Thread: Design question regarding arrays

Design question regarding arrays

From
A Gilmore
Date:
Hello,

Ill assume I have the correct mailing list since my question regards the
tip located in the 7.4 user docs on arrays.  It says that searching for
specific array elements can be a sign of bad design.  To fully quote the
documentation :

"Tip:  Arrays are not sets; searching for specific array elements may be
a sign of database misdesign. Consider using a separate table with a row
for each item that would be an array element. This will be easier to
search, and is likely to scale up better to large numbers of elements."

I was considering using an array to hold catagorization information in
my db.  So to use say books as an example, Id have a record for each
book and a text array column contain the list of catagories it belonged
to, such as:

{"sci-fi", "horror", "suspense"}

Regularly Ill have to search this db for records containing a specific
catagory.  For example get all books belonging to the sci-fi catagory,
for the most parts the searchs will only look for a single catagory.
They would look like this :

SELECT * FROM my_table WHERE 'sci-fi' = ANY (catagory);

Is that bad design?  What would be a better method of doing this?  The
number of catagories will number around 50, maybe more, and change
periodically, so creating individual BOOLEAN columns for each catagory
would be tedious and undesirable.  Although there are many different
catagories, rarely will more then 1-5 apply to a single record, so each
array wont be very large.

I don't know how large this database will grow, I would like to design
it to scale well just to be safe.

Thanks in advance for any help.
A Gilmore

Re: Design question regarding arrays

From
Michael Glaesemann
Date:
On Aug 8, 2004, at 2:03 PM, A Gilmore wrote:

> Regularly Ill have to search this db for records containing a specific
> catagory.  For example get all books belonging to the sci-fi catagory,
> for the most parts the searchs will only look for a single catagory.
> They would look like this :
>
> SELECT * FROM my_table WHERE 'sci-fi' = ANY (catagory);
>
> Is that bad design?

Probably. I'd set up a categories table that lists the possible
categories. Then create a books_categories table that lists the
categories for each book. For example:

create table books (
     book_id serial not null unique
     , title text not null
);

create table categories (
     category_name text not null unique
);

create table books_categories (
     book_id integer not null
         references books (book_id)
         on update cascade on delete cascade
     , category_name text not null
         references categories (category_name)
         on update cascade on delete cascade
     , unique (book_id, category_name)
);

insert into books (title) values ('Visual Explanations');
insert into books (title) values ('The Visual Display of Quantitative
Information');
insert into books (title) values ('The Mythical Man-Month');

select book_id, title from books;
  book_id |                     title
---------+------------------------------------------------
        1 | Visual Explanations
        2 | The Visual Display of Quantitative Information
        3 | The Mythical Man-Month
(3 rows)

◆ WHAT IS BEING ASKED
List the names of all the tables that are set up with "create table" statements in the thread about arrays in database design.

◆ DATA PROVIDED
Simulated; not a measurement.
{"formula": "Ca2Pd6BAs", "space_group": "Pmmn", "property": "orbital make-up of the electronic states", "method": {"name": "r²SCAN, with Löwdin's projections of the states", "program": "our DFT code", "known_error": "In our tests on 61 crystals, our DFT code and VASP agreed within 0.05 eV on a centre and 1 point on a share nine times in ten, but another choice of orbitals often changes a share by 10 to 60% of itself, and typically moves a centre by 0.1 eV, or by 0.3 for an early metal's d and 0.7 for a metal's p."}, "notes": ["Our DFT code projects the states on free atoms' orbitals, made orthogonal by Löwdin's method, and our own script averages over energy, so counts and shares are approximate.", "A shell's centre is the mean energy of the middle 80% of its filled states, over all its element's atoms, and its marks are the means around their 10% and 90% points. Its count includes its share of the bonds, so a formally empty shell has one too.", "Energies are from the Fermi level, and states are counted down to −12 eV, or −17 for B 2p, As 4s and As 4p. A shell may have gaps between its marks, so its centre is a mean and needn't be a level. Weight in a distant band can pull a mark far out, and the centre too.", "Densities of states are of both spins, and are converged to about 5%, except beside narrow peaks and in dips. Those at the Fermi level are averaged over about 0.1 eV, so beside a steep edge they take in its tail.", "The rest of the states lies in shells that aren't named, such as most elements' outer s, or in no orbital, as between the atoms. Most metals' empty p shells aren't projected on, so their neighbours' counts and shares take in part of that weight.", "The empty d shell of Ca is projected on for the shares, and not for the counts.", "The d shell of Ca is wide enough to take in part of the neighbours' states, so its weight at the Fermi level can be too high."], "structure": {"origin_choice": 2, "cell": {"a": 5.732, "b": 8.647, "c": 7.095}, "sites": [["Ca", "4e", 0.25, 0.0355, 0.2155], ["Pd", "4e", 0.25, 0.0083, 0.6589], ["Pd", "4f", 0.5023, 0.25, 0.9009], ["Pd", "4f", 0.5133, 0.25, 0.4952], ["B", "2a", 0.25, 0.25, 0.6914], ["As", "2b", 0.25, 0.75, 0.8161]], "relaxed_in": "r²SCAN", "starting_structure": "a calculated one from the Alexandria database"}, "values": {"filled_shells": {"Pd 4d": {"electrons_per_atom": 9.3, "centre_eV": -3.1, "lower_mark_eV": -5.0, "upper_mark_eV": -1.7}, "B 2p": {"electrons_per_atom": 2.5, "centre_eV": -4.43, "lower_mark_eV": -6.3, "upper_mark_eV": -0.6}, "As 4s": {"electrons_per_atom": 1.6, "centre_eV": -11.97, "lower_mark_eV": -12.3, "upper_mark_eV": -6.8}, "As 4p": {"electrons_per_atom": 3.9, "centre_eV": -3.9, "lower_mark_eV": -6.2, "upper_mark_eV": -0.7}}, "states_at_the_fermi_level_per_eV_per_atom": 0.35, "mean_states_per_eV_per_atom_in_ranges_from_the_fermi_level": {"−1.5 to 0 eV": 0.43, "−0.3 to 0 eV": 0.38, "0 to 0.3 eV": 0.34, "0 to 1.5 eV": 0.31}, "shares_at_the_fermi_level_percent": {"Pd 4d": 37, "As 4p": 14, "B 2p": 13, "Ca 3d": 10, "As 4s": 1, "the rest": 26}, "states_at_the_fermi_level_per_eV_per_atom_of_its_element": {"Ca 3d": 0.17, "Pd 4d": 0.21, "B 2p": 0.45, "As 4s": 0.02, "As 4p": 0.49}}, "ground_state": {"method": "r²SCAN", "program": "our DFT code", "energy_above_hull_meV_per_atom": 40, "magnetic_order": "none"}, "notes_on_the_results": {"notes": ["Within 1.5 eV of the Fermi level the density of states, per eV and atom and averaged over about 0.1 eV, is highest (1.06) at the lower end of that range. Within 1.5 eV of the Fermi level it is lowest (0.24) at +1.30 eV."]}, "run_times": {"this_property": ["Our DFT code, r²SCAN single point with density of states, 2 runs (20 atoms, 120 k-points, 960-point k-mesh for the density of states): 2.4 to 2.8 min each on 16 vCPUs (Intel Xeon).", "Of these, the runs added for the analysis of the shells (methods run: r²SCAN) used 45 vCPU-minutes.", "Of these, the runs added for the analysis of the Fermi level (methods run: r²SCAN) used 39 vCPU-minutes.", "A calculation may also rest on runs that weren't added for it."]}}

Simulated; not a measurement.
{"formula": "La6Ir3Au", "space_group": "P2_1/m", "property": "orbital make-up of the electronic states", "method": {"name": "r²SCAN, with Löwdin's projections of the states", "program": "our DFT code", "known_error": "In our tests on 61 crystals, our DFT code and VASP agreed within 0.05 eV on a centre and 1 point on a share nine times in ten, but another choice of orbitals often changes a share by 10 to 60% of itself, and typically moves a centre by 0.1 eV, or by 0.3 for an early metal's d and 0.7 for a metal's p."}, "notes": ["Our DFT code projects the states on free atoms' orbitals, made orthogonal by Löwdin's method, and our own script averages over energy, so counts and shares are approximate.", "A shell's centre is the mean energy of the middle 80% of its filled states, over all its element's atoms, and its marks are the means around their 10% and 90% points. Its count includes its share of the bonds, so a formally empty shell has one too.", "Energies are from the Fermi level, and states are counted down to −12 eV, or −17 for La 5d. A shell may have gaps between its marks, so its centre is a mean and needn't be a level. Weight in a distant band can pull a mark far out, and the centre too.", "Densities of states are of both spins, and are converged to about 5%, except beside narrow peaks and in dips. Those at the Fermi level are averaged over about 0.1 eV, so beside a steep edge they take in its tail.", "The rest of the states lies in shells that aren't named, such as most elements' outer s, or in no orbital, as between the atoms. Most metals' empty p shells aren't projected on, so their neighbours' counts and shares take in part of that weight.", "The d shell of La is wide enough to take in part of the neighbours' states, so its weight in the filled states and at the Fermi level can be too high.", "The f shell of La is empty in the free atom, so its count is mixed in from other states, and its weight in the filled states and at the Fermi level depends much on the projection.", "These states are calculated without spin–orbit coupling, which would split Au 5d and Ir 5d."], "values": {"filled_shells": {"La 5d": {"electrons_per_atom": 2.1, "centre_eV": -2.27, "lower_mark_eV": -4.0, "upper_mark_eV": -0.3}, "La 4f": {"electrons_per_atom": 0.2, "centre_eV": -2.32, "lower_mark_eV": -3.5, "upper_mark_eV": -0.3}, "Ir 5d": {"electrons_per_atom": 8.0, "centre_eV": -2.73, "lower_mark_eV": -3.4, "upper_mark_eV": -2.3}, "Au 5d": {"electrons_per_atom": 9.6, "centre_eV": -4.88, "lower_mark_eV": -5.0, "upper_mark_eV": -4.6}}, "states_at_the_fermi_level_per_eV_per_atom": 0.61, "mean_states_per_eV_per_atom_in_ranges_from_the_fermi_level": {"−1.5 to 0 eV": 0.52, "−0.3 to 0 eV": 0.63, "0 to 0.3 eV": 0.73, "0 to 1.5 eV": 1.2}, "shares_at_the_fermi_level_percent": {"La 5d": 65, "La 4f": 6, "Ir 5d": 5, "Au 5d": 1, "the rest": 23}, "states_at_the_fermi_level_per_eV_per_atom_of_its_element": {"La 5d": 0.66, "La 4f": 0.064, "Ir 5d": 0.11, "Au 5d": 0.04}}, "structure": {"cell": {"a": 12.143, "b": 4.26, "c": 12.304, "beta": 109.8}, "sites": [["La", "2e", 0.0474, 0.25, 0.3787], ["La", "2e", 0.2371, 0.25, 0.7831], ["La", "2e", 0.4068, 0.25, 0.5685], ["La", "2e", 0.4455, 0.25, 0.1043], ["La", "2e", 0.7369, 0.25, 0.7331], ["La", "2e", 0.9044, 0.25, 0.0513], ["Ir", "2e", 0.4221, 0.25, 0.3393], ["Ir", "2e", 0.6692, 0.25, 0.051], ["Ir", "2e", 0.9964, 0.25, 0.7941], ["Au", "2e", 0.8034, 0.25, 0.4349]], "relaxed_in": "r²SCAN", "starting_structure": "a calculated one from the Alexandria database"}, "ground_state": {"method": "r²SCAN", "program": "our DFT code", "energy_above_hull_meV_per_atom": 2, "magnetic_order": "none"}, "notes_on_the_results": {"notes": ["Within 1.5 eV of the Fermi level the density of states, per eV and atom and averaged over about 0.1 eV, is highest (1.52) at the upper end of that range. Within 1.5 eV of the Fermi level it is lowest (0.20) at the lower end of that range."]}, "run_times": {"this_property": ["Our DFT code, r²SCAN single point with density of states (20 atoms, 72 k-points, 576-point k-mesh for the density of states): 2.6 min on 16 vCPUs (AMD EPYC)."]}}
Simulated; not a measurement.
{"formula": "Fe2PdO5", "space_group": "C2/c", "property": "relaxed structure and formation energy", "method": {"name": "r²SCAN+U (U = 2.5 eV on Fe)", "program": "dft", "known_error": "On oxides and halides with a U in our tests, it missed measured formation enthalpies by 0.03 eV per atom and volumes by 1% on average. Its competing phases and elements may have used any of our builds. Put on one zero, their energies agreed within 0.13 meV per atom in nine of ten, but about one magnetic run in fifty ended in another state."}, "notes": ["A learned potential took the relaxation's first steps, and DFT finished it. No distortion of lower symmetry was looked for, except any that an order of spins or orbitals brings, so the crystal may be unstable against one.", "The hull is built from a list of measured and predicted phases of these elements, in the same method. Most of those were relaxed by a learned potential and then loosely by DFT, which in a few left the potential's cell as it was.", "The energies of the metals with a U, and of O₂, F₂ and Cl₂, each have a shift that is fitted to measured formation enthalpies.", "A label such as O1 counts that element's sites, in the structure's order.", "The formation energy is relative to Fe's fitted energy, fcc Pd (ferromagnetic in r²SCAN, unlike the real metal; the moments lower that metal by about 10 meV per Pd atom) and O₂'s fitted energy.", "Our list of phases has no other structure of this formula, so none was compared.", "Its gap is called direct or indirect in the zone of the magnetic cell, which is twice as large as the crystal's primitive cell and folds its bands.", "In our tests on oxides, the gap in r²SCAN with a U missed measured ones by 0.5 eV on average, and was about as often too wide as too narrow.", "r²SCAN+U can choose the wrong magnetic order, or give one to a crystal that really has none."], "values": {"formation_energy_eV_per_atom": -1.265, "energy_above_hull_meV_per_atom": 4, "band_gap_eV": 0.9, "gap_is_direct": false, "least_direct_gap_eV": 1.03, "density_g_per_cm3": 5.84, "volume_Å3_per_atom": 10.6, "magnetic_order": "antiferromagnetic", "kind_of_order_is_decided_in_this_method": true, "net_moment_μB_per_formula_unit": 0.0, "dimensions_of_bonding": 3, "is_polar": false, "nearest_neighbours_Å": {"Fe–O": 1.89, "Pd–O": 1.98}, "neighbours": {"Fe": "6 O at 1.89 to 2.26 Å [FeO₆ octahedron, uneven bonds, angles 75 to 108°]", "Pd": "6 O (2 at 1.98, 2 at 2.01 and 2 at 2.02 Å) [PdO₆ octahedron, angles 81 to 99°]", "O1": "2 Pd at 2.02 Å and 2 Fe at 2.16 Å", "O2": "3 Fe (1 at 1.99, 1 at 2.00 and 1 at 2.26 Å) and 1 Pd at 2.01 Å", "O3": "2 Fe at 1.89 and 1.92 Å and 1 Pd at 1.98 Å"}, "shortest_distances_of_other_pairs_Å": {"Fe–Fe": 2.9, "Fe–Pd": 3.02, "Pd–Pd": 3.5}, "lowest_mixture_of_other_formulas": [{"formula": "Fe2O3", "space_group": "R-3c", "share_of_atoms": 0.625, "formation_energy_eV_per_atom": -1.703, "structure_is_from": "the Materials Project"}, {"formula": "PdO2", "space_group": "Pnnm", "share_of_atoms": 0.375, "formation_energy_eV_per_atom": -0.547, "structure_is_by_analogy": true}], "energy_above_that_mixture_meV_per_atom": 4}, "structure": {"cell": {"a": 10.196, "b": 5.107, "c": 6.991, "beta": 111.29}, "sites": [["Fe", "8f", 0.1363, 0.4888, 0.2291], ["Pd", "4a", 0, 0, 0], ["O", "4e", 0, 0.8035, 0.25], ["O", "8f", 0.0824, 0.3408, 0.4529], ["O", "8f", 0.1876, 0.1559, 0.151]], "relaxed_in": "r²SCAN+U (U = 2.5 eV on Fe)", "before_relaxation": {"source": "a calculated one from the Open Quantum Materials Database", "space_group": "C2/c", "cell": {"a": 10.216, "b": 5.126, "c": 6.973, "beta": 111.1}, "sites": [["Fe", "8f", 0.1353, 0.4911, 0.2281], ["Pd", "4a", 0, 0, 0], ["O", "4e", 0, 0.7996, 0.25], ["O", "8f", 0.0833, 0.3394, 0.4518], ["O", "8f", 0.188, 0.1586, 0.1483]]}}, "notes_on_the_results": {"notes": ["Through its 6 O, Fe shares a face with 1 Fe, edges with 1 Fe and 2 Pd, and corners with 4 Fe (Fe–O–Fe 122 to 126°) and 3 Pd. Through its 6 O, Pd shares edges with 4 Fe, and corners with 6 Fe and 2 Pd (Pd–O–Pd 120°).", "The relaxed crystal is itself among the listed phases, one from OQMD.", "Occupations of the d shells' natural orbitals, out of 1 for each spin, with U = 2.5 eV on Fe: Fe, majority 0.99 × 3, 0.98 × 2 and minority 0.26, 0.25, 0.14, 0.10, 0.09."]}, "run_times": {"relaxation_and_ground_state": ["The learned potential PET-OMat, first guess at the structure, which DFT may not use (16 atoms): 12 s on 4 vCPUs (AMD EPYC).", "r²SCAN+U single point, 3 runs (16 atoms): from 12 s (120 k-points, light settings) to 19 s (60 k-points, spin-polarised) on 4 vCPUs (AMD EPYC), summing to 49 s.", "r²SCAN+U single point, 14 runs (spin-polarised): from 9 s (16 atoms, 120 k-points, light settings) to 38 s (32 atoms, 120 k-points) on 16 vCPUs (AMD EPYC), summing to 3.6 min.", "r²SCAN+U relaxation, 2 runs (spin-polarised): 19 s (16 atoms, 108 k-points, 6 steps) and 34 s (32 atoms, 48 k-points, 5 steps) on 16 vCPUs (AMD EPYC).", "r²SCAN+U single point with band energies, 3 runs (32 atoms, 120 k-points, spin-polarised): from 42 s (bands at 44 k-points) to 67 s (bands at 128 k-points) on 16 vCPUs (AMD EPYC), summing to 2.7 min.", "Together these used 2.0 vCPU-hours."]}}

◆ ANSWER TO THE PROBLEM
- books
- categories
- books_categories